Done! EU stall series is now merged upstream.

>
> Reviewed-by: Ashutosh Dixit <ashutosh.dixit at intel.com>
>
> >
> > Thank You.
> >
> > v12 a. Move check for EU stall support to a header file
> >     b. Move 'goto exit_drop;' to the next if statement
> > v11 a. Lock optimization
> >     b. Moved around code as per review feedback
> > v10 a. Fixed error rewinding code
> >     b. Used cancel_delayed_work_sync() instead of flush_delayed_work()
> >     c. Replaced per xecore lock with a lock for all the xecore buffers
> >     d. Remove function description for static functions.
> >     e. Use extension number while parsing chain of extensions.
> >     f. Moved code around as per review feedback
> > v9: a. Split the big patch in v8 into two patches
> >     b. Moved all drop data handling code into one patch
> >     c. Several other code improvements as mentioned in the patches
> > v8: a. Used div_u64() instead of / to fix 32-bit build issue.
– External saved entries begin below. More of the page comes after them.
Computed values

When RuNiSi4 in R-3m is calculated with MACE-MPA-0 (machine-learned potential), the lowest zone-center optical phonon frequency (negative if imaginary) is 59.24 cm⁻¹.

When KO3Br in R3m (+2.4% uniaxial strain along [1-100], other dimensions held) is calculated with DFT-PBE, the lowest zone-center optical phonon frequency (negative if imaginary) is 60.14 cm⁻¹, the average electronic part of the relative permittivity is 2.668 and the static refractive index n(0) averaged over directions is 1.633. When unstrained KO3Br (R3m) is measured, the refractive index is 1.678 (powder, at 589 nm, in the basal plane, grain immersion).

We ran DFT-PBEsol on La2PbHfO6 in No. 148 and found that its lowest zone-center optical phonon frequency (negative if imaginary) is 77.32 cm⁻¹, its average electronic part of the relative permittivity is 5.234, its static refractive index n(0) averaged over directions is 2.288 and its ne − no is -0.128.

When ordered AgBr0.5I0.5 in No. 160 is calculated with GFN1-xTB (tight binding), the lowest zone-center optical phonon frequency (negative if imaginary) is 28.52 cm⁻¹.

When PbMgSSe in No. 123 is calculated with DFT (LDA) (remark: doubtful), the lowest zone-center optical phonon frequency (negative if imaginary) is 60.81 cm⁻¹.

When SnReS4 in No. 74 is calculated with MACE-MPA-0 (machine-learned potential), the lowest zone-center optical phonon frequency (negative if imaginary) is -167.8 cm⁻¹.

We ran MACE-MPA-0 (machine-learned potential) on CaCdBe6S8 in No. 111 and found that its lowest zone-center optical phonon frequency (negative if imaginary) is 71.28 cm⁻¹.

When 2H-germanium (sheared by +2.4% between the [11-20] and [0001] axes) is calculated with GFN1-xTB (tight binding), the lowest zone-center optical phonon frequency (negative if imaginary) is 48.97 cm⁻¹.

When ordered Ba0.5Sr0.5GeO3 in No. 123 is calculated with DFT-PBE, the lowest zone-center optical phonon frequency (negative if imaginary) is 112.3 cm⁻¹.

We ran DFT (LDA) on 1T-titanium diselenide in No. 164 ((0001) in-plane biaxial strain of +1.5%, no out-of-plane cell relaxation) and found that its lowest zone-center optical phonon frequency (negative if imaginary) is 142.6 cm⁻¹.

When As2Pd in No. 139 is calculated with vdW-DF-C09, the lowest zone-center optical phonon frequency (negative if imaginary) is 16.32 cm⁻¹.

When In3PAsSb in P3m1 is calculated with DFT (LDA), the lowest zone-center optical phonon frequency (negative if imaginary) is 32.82 cm⁻¹.

When CoCd2TeO6 in Fm-3m is calculated with PET-OMat-S (machine-learned potential), the lowest zone-center optical phonon frequency (negative if imaginary) is -303.9 cm⁻¹.

We ran PET-MAD-S 1.6 (machine-learned potential) on TiSiC2 in No. 186 and found that its lowest zone-center optical phonon frequency (negative if imaginary) is 122.4 cm⁻¹.

When SiZrCN in No. 123 is calculated with PET-OMAD-S (machine-learned potential), the lowest zone-center optical phonon frequency (negative if imaginary) is -263.2 cm⁻¹.

When Sr2TiRuS6 in No. 87 is calculated with MACE-MPA-0 (machine-learned potential), the lowest zone-center optical phonon frequency (negative if imaginary) is -161.6 cm⁻¹.

When ordered Sn0.25Ge0.75 in No. 164 ((0001) in-plane biaxial strain of +1.6%, no out-of-plane cell relaxation) is calculated with GFN1-xTB (tight binding), the lowest zone-center optical phonon frequency (negative if imaginary) is 32.10 cm⁻¹.

We ran BLYP on wurtzite InP in P63mc and found that its lowest zone-center optical phonon frequency (negative if imaginary) is 54.14 cm⁻¹.

When Co3PdGeSi3 in No. 6 is calculated with MACE-MPA-0 (machine-learned potential), the lowest zone-center optical phonon frequency (negative if imaginary) is 115.1 cm⁻¹.

When LaBiAl2O6 in No. 121 is calculated with CHGNet 0.3.0 (machine-learned potential), the lowest zone-center optical phonon frequency (negative if imaginary) is -104.0 cm⁻¹.

When GeSi3 in P2/m (+2.4% biaxial strain in the (001) plane) is calculated with DFT-PBEsol, the lowest zone-center optical phonon frequency (negative if imaginary) is 75.24 cm⁻¹.

We ran DFT-PBE on ZrAlB4 in No. 47 and found that its lowest zone-center optical phonon frequency (negative if imaginary) is 147.7 cm⁻¹.

When ordered Sn0.2Si0.8C in No. 82 is calculated with DFT-r2SCAN, the lowest zone-center optical phonon frequency (negative if imaginary) is 232.9 cm⁻¹, the average electronic part of the relative permittivity is 7.189, the static refractive index n(0) averaged over directions is 2.681 and the ne − no is 0.012.

We ran DFT-PBEsol on HfSnO4 in No. 113 and found that its lowest zone-center optical phonon frequency (negative if imaginary) is 96.99 cm⁻¹, its average electronic part of the relative permittivity is 4.588, its static refractive index n(0) averaged over directions is 2.142 and its ne − no is 0.122.

We ran GFN1-xTB (tight binding) on a nanosheet of molybdenum disulphide (+1.6% in-plane uniaxial strain perpendicular to the shortest lattice vector) and found that its lowest zone-center optical phonon frequency (negative if imaginary) is 236.6 cm⁻¹.

When SrB6 in Pm-3m is calculated with AM05, the lowest zone-center optical phonon frequency (negative if imaginary) is 158.1 cm⁻¹.

When Mg3Cd4O7 in No. 160 is calculated with MACE-MPA-0 (machine-learned potential), the lowest zone-center optical phonon frequency (negative if imaginary) is 25.01 cm⁻¹.

We ran PET-OMAD-S (machine-learned potential) on InAlBN3 in P3m1 and found that its lowest zone-center optical phonon frequency (negative if imaginary) is 103.8 cm⁻¹.

We ran DFT-PBE on ordered Cd0.6Hg0.4S0.6Se0.4 in No. 160 (-1.5% (0001) biaxial strain) and found that its lowest zone-center optical phonon frequency (negative if imaginary) is 18.54 cm⁻¹.

We ran DFT-PBEsol on Li2PbTa2O7 in No. 139 and found that its lowest zone-center optical phonon frequency (negative if imaginary) is -49.84 cm⁻¹.

When ordered Si0.5Sn0.5 in No. 51 (uniaxial [010] strain of -3%, laterally clamped) is calculated with GFN1-xTB (tight binding), the lowest zone-center optical phonon frequency (negative if imaginary) is -38.92 cm⁻¹.

When ordered Hg0.5Zn0.5Se in No. 156 is calculated with PBE+D3(BJ), the lowest zone-center optical phonon frequency (negative if imaginary) is 27.08 cm⁻¹.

> >     b. Changed copyright year in new files to 2025.
> >     c. Renamed struct drm_xe_eu_stall_data_pvc to struct xe_eu_stall_data_pvc
> >     d. Renamed struct drm_xe_eu_stall_data_xe2 to struct xe_eu_stall_data_xe2
> >
> > v7: a. Renamed input property DRM_XE_EU_STALL_PROP_EVENT_REPORT_COUNT
> >        to DRM_XE_EU_STALL_PROP_WAIT_NUM_REPORTS to be consistent with
> >        OA. Renamed the corresponding internal variables.
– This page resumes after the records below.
- Al2MoNb3C2 in P3m1, (11-20)-oriented surface, 6.1 Å thick film: DFT (r2SCAN) mean distance to the nearest neighbour 2.221 Å, distance between the film's outermost nuclei 4.684 Å, shortest distance between two atoms 1.981 Å
- VTaCSe2 in P3m1, sheet, 2 layers: r2SCAN+D3(BJ) mean distance to the nearest neighbour 2.311 Å, height between the outermost atoms 14.56 Å, mean spacing of the layers 8.883 Å
- LaCrAs2 in R-3m, (11-20) surface, 4.0 Å film: DFT (r2SCAN) mean distance to the nearest neighbour 2.568 Å, distance between the film's outermost nuclei 2.248 Å, shortest distance between two atoms 2.455 Å
- SnAg4Pd in C2/m, (110)-oriented surface, 7.6 Å thick film: DFT (r2SCAN) mean distance to the nearest neighbour 2.761 Å, distance between the film's outermost nuclei 6.032 Å, shortest distance between two atoms 2.749 Å
- Sn2In2Mg5 in C2/m, (001)-oriented surface, 12.4 Å thick film: DFT (r2SCAN) mean distance to the nearest neighbour 3.046 Å, distance between the film's outermost nuclei 10.83 Å, shortest distance between two atoms 2.986 Å
- In3Rh2La3 in P-62m, (10-10)-oriented surface, 13.2 Å thick film: DFT (r2SCAN) mean distance to the nearest neighbour 2.864 Å, distance between the film's outermost nuclei 12.34 Å, shortest distance between two atoms 2.712 Å
- NiMgO3 in Pnma, (001)-oriented surface, 7.3 Å thick film: DFT (r2SCAN) mean distance to the nearest neighbour 1.867 Å, distance between the film's outermost nuclei 6.522 Å, shortest distance between two atoms 1.766 Å
- ZnNi4O5 in Immm, (001)-oriented surface, 14.6 Å thick film: DFT (r2SCAN) (remark: not the ground state) mean distance to the nearest neighbour 2.051 Å, distance between the film's outermost nuclei 13.22 Å, shortest distance between two atoms 1.990 Å
- Nb2CN in P-6m2, (11-20)-oriented surface, 7.5 Å thick film: DFT (r2SCAN) mean distance to the nearest neighbour 2.098 Å, distance between the film's outermost nuclei 6.072 Å, shortest distance between two atoms 1.986 Å
- Sn4Cu in P4/nbm, (101)-oriented surface, 4.3 Å thick film: DFT (r2SCAN) mean distance to the nearest neighbour 2.605 Å, distance between the film's outermost nuclei 3.056 Å, shortest distance between two atoms 2.568 Å
- AcOCl in P4/nmm, (100)-oriented surface, 10.5 Å thick film: hybrid DFT (HSE06) mean distance to the nearest neighbour 2.653 Å, distance between the film's outermost nuclei 8.488 Å, shortest distance between two atoms 2.339 Å
- B3NPAs in Cm, (010) surface, 7.4 Å film: DFT (r2SCAN) mean distance to the nearest neighbour 1.709 Å, distance between the film's outermost nuclei 6.537 Å, shortest distance between two atoms 1.435 Å
- Ga5Co2La in Immm, (100)-oriented surface, 6.0 Å thick film: DFT (r2SCAN) mean distance to the nearest neighbour 2.442 Å, distance between the film's outermost nuclei 4.394 Å, shortest distance between two atoms 2.287 Å
- LaPtAl in Pnma, (001) surface, 11.7 Å film: DFT-PBEsol mean distance to the nearest neighbour 2.682 Å, distance between the film's outermost nuclei 10.74 Å, shortest distance between two atoms 2.560 Å
- Sc2As2STe5, two-dimensional crystal: DFT (r2SCAN) mean distance to the nearest neighbour 2.644 Å, height between the outermost atoms 7.019 Å, lattice constant a 3.975 Å, lattice constant b 7.123 Å, mean distance from As to its 6 nearest neighbours 2.988 Å
- BiAu, (10-10)-oriented film, approximately 12 Å thick, with Sn on the outermost Bi sites: DFT-PBEsol mean distance to the nearest neighbour 2.824 Å, height between the outermost atoms 9.867 Å, distance from a replaced site to the nearest atom of the rest of the film 2.836 Å
- ZnLa2Si in P2_1/m, (010)-oriented surface, 10.3 Å thick film: DFT (r2SCAN) mean distance to the nearest neighbour 2.819 Å, distance between the film's outermost nuclei 8.380 Å, shortest distance between two atoms 2.495 Å
- In5Ti2Zr in I4/mmm, (100)-oriented surface, 10.6 Å thick film: DFT (r2SCAN) mean distance to the nearest neighbour 2.932 Å, distance between the film's outermost nuclei 8.993 Å, shortest distance between two atoms 2.792 Å
- CuNi in P6_3/mmc, (10-10)-oriented surface, 8.6 Å thick film: DFT-PBEsol mean distance to the nearest neighbour 2.425 Å, distance between the film's outermost nuclei 7.354 Å, shortest distance between two atoms 2.353 Å
- Al3ZnCo2 in P4/mmm, (110)-oriented surface, 4.0 Å thick film: DFT (r2SCAN) mean distance to the nearest neighbour 2.486 Å, distance between the film's outermost nuclei 2.662 Å, shortest distance between two atoms 2.451 Å
- VTi3C2N2 in Cm, (010)-oriented surface, 4.5 Å thick film: DFT (r2SCAN) mean distance to the nearest neighbour 1.984 Å, distance between the film's outermost nuclei 3.196 Å, shortest distance between two atoms 1.900 Å
- Ga2IrSc in P2_1/m, (001)-oriented surface, 14.4 Å thick film: DFT (r2SCAN) mean distance to the nearest neighbour 2.587 Å, distance between the film's outermost nuclei 12.29 Å, shortest distance between two atoms 2.517 Å
- La4YGa5 in P4/mmm, (110) surface, 7.8 Å film: DFT (r2SCAN) mean distance to the nearest neighbour 3.165 Å, distance between the film's outermost nuclei 5.598 Å, shortest distance between two atoms 3.001 Å
- PdCoTiZr, (110)-oriented film, approximately 8 Å thick, indexed in the ordered unit cell, with Fe on the outermost Co sites: DFT-PBEsol mean distance to the nearest neighbour 2.509 Å, height between the outermost atoms 6.386 Å, distance from a replaced site to the nearest atom of the rest of the film 2.306 Å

> >     b. Fixed some commit messages based on review feedback.
> >     c. Changed sampling_rates from a pointer to flexible array.
> >
> > v6: a. Changed the uAPI input to accept sampling rate in GPU cycles
> >        instead of sampling rate multiplier.
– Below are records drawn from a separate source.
Calculated properties

Compound & Space group & Case & Method & Result \\
\hline
alpha-quartz SiO2 & P3221 & C on Si's site next to F on O's site, charge -1, C1 symmetry, local vibrational mode: the 2nd highest of 3, in a phonon gap & r²SCAN & polar angle θ of the displacement relative to c (defect C) 52 ° \\
hexagonal GaN & - & nitrogen self-interstitial adjacent to an interstitial hydrogen atom, charge +1, C1 symmetry, local vibrational mode: the 6th highest of 7, in a phonon gap & r²SCAN & polar angle θ of the displacement relative to c (defect N) 56 ° \\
[r2SCAN] In6ReO12 (R-3): largest spin moment on one atom = 0.524 μB
[r2SCAN] Heusler TiCu2Al, Re replacing Cu (Re_Cu), 6.25% Re: lattice constant a = 5.998 Å, mean distance from the doped site to its 8 nearest neighbours = 2.619 Å, change in volume per atom = 0.881 %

> >     b. Fix buffer wrap around over write bug (Matt Olson).
> >     c. Include EU stall sampling rates information and per XeCore buffer size in the query information.
> >
> > v5: Addressed review feedback from v4 including
> >     a. Removed DRM_XE_EU_STALL_PROP_POLL_PERIOD from the uAPI (Ashutosh)
> >     b. Separated the patches for Xe_HPC and Xe2 (Matt R)
> >     c. Moved read() returning -EIO into a separate patch
> >     d. Removed spinlocks around set_bit() and clear_bit() (Matt R)
> >     e. Renamed several variables, structures and enums (Ashutosh and
> > Matt R)
> >     f. Addressed other review feedback.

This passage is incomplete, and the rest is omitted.